In his works, the artist negotiates the role that law plays in the construction of society, community, and history. In doing so, he explores the question of how the institution of law shapes its subjects and why this does not always work. In the exhibition, more recent works and one earlier work are placed in relation to each other. A frame functions as a presentation system, as a boundary marker, as an enclosure, a border.
Articles 1, 4, 6, 8, and 11 of the UN Convention on the Rights of the Child, which came into force in 1989 and to which 196 states have acceded to date, define the child as a human being – to name just one aspect. The Convention aims to protect children and safeguard their interests.
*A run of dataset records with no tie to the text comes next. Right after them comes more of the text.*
Estimates, from a fitted model

# ML-estimated enthalpy of formation from the elements [eV per atom]
RbUS3 | -1.66
PuSn | -0.65
Th2Rh7 | -0.61
Pa3Sn2I8Br15 | -1.11
Rb4ThS5 | -1.64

Above all, its main objective is to guarantee their life (and survival), promote their development, and
prevent any discrimination. In five new works, Convention on the Rights of the Child, Locher continues his work on aspects of human rights. Using the method of commentary and specific questions (above all in a non-legal sense), the various articles are questioned as to their possible language and meaning, the content of the postulates, the effectiveness of the Convention, and its political and ethical meaning. Article 1 of the Convention on the Rights of the Child is on view at Schleifmühlgasse 5a together with an arrangement of children’s chairs, the Round Table (children’s version).
Subjektivierungen is an older work that goes back to the 1980s in terms of motifs. In these works, Thomas Locher addressed the normative nature of grammar (correct speech), but also the beauty of analytics. Grammatical rules accompany the subjects throughout their lives – they create a linguistic community (i.e. us) – and, alongside the various institutions through which the subjects pass, form a kind of continuous subordination regime.
The Indeterminate Norm and the Human Community, a new series of text-image combinations, deal with questions of law, the possibility and impossibility of community (including legal communities), and the possibility and impossibility of their representation, as well as questions of justice and violence. The visual backgrounds of the works are reproductions of images from European art history – they are secular representations of jurisdiction, juridical, truth-finding, or narratives of right and wrong political action. They show an artistic and political interest in the question of legal representability and the development and formation of law. The reproductions originate from various European cultural and historical periods, were predominantly commissioned works, and are assigned to the genre of the ‘image of justice’. In combining the historical background and the commentaries, Thomas Locher is concerned with creating a vivid, stretched, and differential space of meaning, which is dedicated less to the expedient and more to the processual and to what has not yet been decided and is possibly undecidable.